In the previous article Production rule systems were employed to define behavior of frontend UI. In this one I'll show how to use Hierarchical Task Networks (HTN) to define dynamic behavior of an API (or in other words workflows). Find out more about HTN in this free Game AI Pro chapter Exploring HTN Planners through Example.
So what is wrong (or missing) in most API definitions nowadays whether it is some contract defined via Java interface or REST API described via Swagger? They define operations but lack definition of workflows or how with the help of the operations provided achieve your goal. Find below how this might be done.

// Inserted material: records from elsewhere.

# A fitted model's guesses (not calculations)

ML-r²SCAN run on crystalline Nb3TaN4 on amorphous HfO2 (remark: a learned potential made the glass) finished: unrelaxed work of adhesion = 1.89 J/m²
ML-r²SCAN run on crystalline Ti3V in contact with Al2O3, interfacial oxygen 7 nm⁻² (remark: a learned potential made the glass) finished: unrelaxed work of adhesion = 2.35 J/m²
ML-r²SCAN run on W3Ru in contact with ZrO2, interfacial oxygen 2 nm⁻² (remark: a learned potential made the glass) finished: unrelaxed work of adhesion = 3.29 J/m²
ML-r²SCAN run on crystalline Au3Cr in contact with SiO2 (remark: a learned potential made the glass) finished: unrelaxed work of adhesion = 0.40 J/m²
ML-r²SCAN run on ScTi in contact with ZrO2 (remark: a learned potential made the glass) finished: unrelaxed work of adhesion = 4.91 J/m²
ML-r²SCAN run on Ta3Ti in contact with HfO2 (remark: a learned potential made the glass) finished: unrelaxed work of adhesion = 3.65 J/m²
ML-r²SCAN run on V3Sn on amorphous HfSiO4 (remark: a learned potential made the glass) finished: unrelaxed work of adhesion = 0.60 J/m²
ML-r²SCAN run on Si3Hf in contact with HfO2 (remark: a learned potential made the glass) finished: unrelaxed work of adhesion = 1.83 J/m²
ML-r²SCAN run on NbAl on amorphous ZrO2 (remark: a learned potential made the glass) finished: unrelaxed work of adhesion = 2.31 J/m²
ML-r²SCAN run on Nb3W in contact with Al2O3 (remark: a learned potential made the glass) finished: unrelaxed work of adhesion = 2.82 J/m²
ML-r²SCAN run on crystalline Ti3AlC4 on amorphous Al2O3 with 7 O/nm² between them (remark: a learned potential made the glass) finished: unrelaxed work of adhesion = 2.34 J/m²
ML-r²SCAN run on crystalline ZrAlN2 in contact with ZrO2 (remark: a learned potential made the glass) finished: unrelaxed work of adhesion = 3.28 J/m²
ML-r²SCAN run on AgRe in contact with HfSiO4 (remark: a learned potential made the glass) finished: unrelaxed work of adhesion = 0.39 J/m²
ML-r²SCAN run on CoHf in contact with HfO2, interfacial oxygen 7 nm⁻² (remark: a learned potential made the glass) finished: unrelaxed work of adhesion = 3.51 J/m²
ML-r²SCAN run on Tc3Ag in contact with SiO2 (remark: a learned potential made the glass) finished: unrelaxed work of adhesion = 0.54 J/m²
ML-r²SCAN run on TcSi in contact with ZrO2 (remark: a learned potential made the glass) finished: unrelaxed work of adhesion = 1.59 J/m²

{"compound": "VO(NbO4)", "space_group": "C2/m", "method": "ML-r2SCAN+rVV10", "electron band mass [m_e]": 1.00}
{"compound": "SrCa2MgF8", "space_group": "Pmmm", "method": "ML-DFT-r2SCAN", "electron band mass [m_e]": 0.58}
{"compound": "olivine-type Mg2GeS4", "method": "ML-r2SCAN+rVV10", "electron band mass [m_e]": 0.67}
{"compound": "Cs3Sc7S12", "space_group": "P31m", "method": "ML-DFT-r2SCAN", "electron band mass [m_e]": 0.83}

a-Fe53B47 (at.%)
functional: ML-r²SCAN
remark: a learned potential made the glass
mean coordination: 11.3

There were some attempts to solve this though. REST proposes to use HATEOAS - a hypermedia-driven site provides information to navigate the site's REST interfaces dynamically by including hypermedia links with the responses (See What is HATEOAS and why is it important for my REST API? from restcookbook.)

The idea is
A REST API must not define fixed resource names or hierarchies (an obvious coupling of client and server). Servers must have the freedom to control their own namespace. Instead, allow servers to instruct clients on how to construct appropriate URIs, such as is done in HTML forms and URI templates, by defining those instructions within media types and link relations. [Failure here implies that clients are assuming a resource structure due to out-of band information, such as a domain-specific standard, which is the data-oriented equivalent to RPC’s functional coupling]. (From famous rant of Roy T. Fielding, the author of REST-paradigm.)
This gained little adoption on the client side. Why? Consider following example. User A needs to send a message to user B, posting to Message resource fails due to a) user A is not authorized (401 Unauthorized HTTP response); b) user A must be in contacts of user B in order to send a message.
Preconditions of doing something are not addressed by HATEOAS or some other part of REST, client application must hard code reactions to specific error codes or client application must hard code the workflow: a) check user is logged in; b) check user is in contacts, if not send a contact request; c) if all preconditions met send the message. More generally speaking if you want to change state of Resource A to X and in order to do so Resource B must be in state Y this information is not exposed by REST and must be known on the client side beforehand.
And this is a coupling. Consider following change request. User can specify in profile that anybody can send him a message. So now all clients must update hardcoded workflow and add check to that toggle before sending a message.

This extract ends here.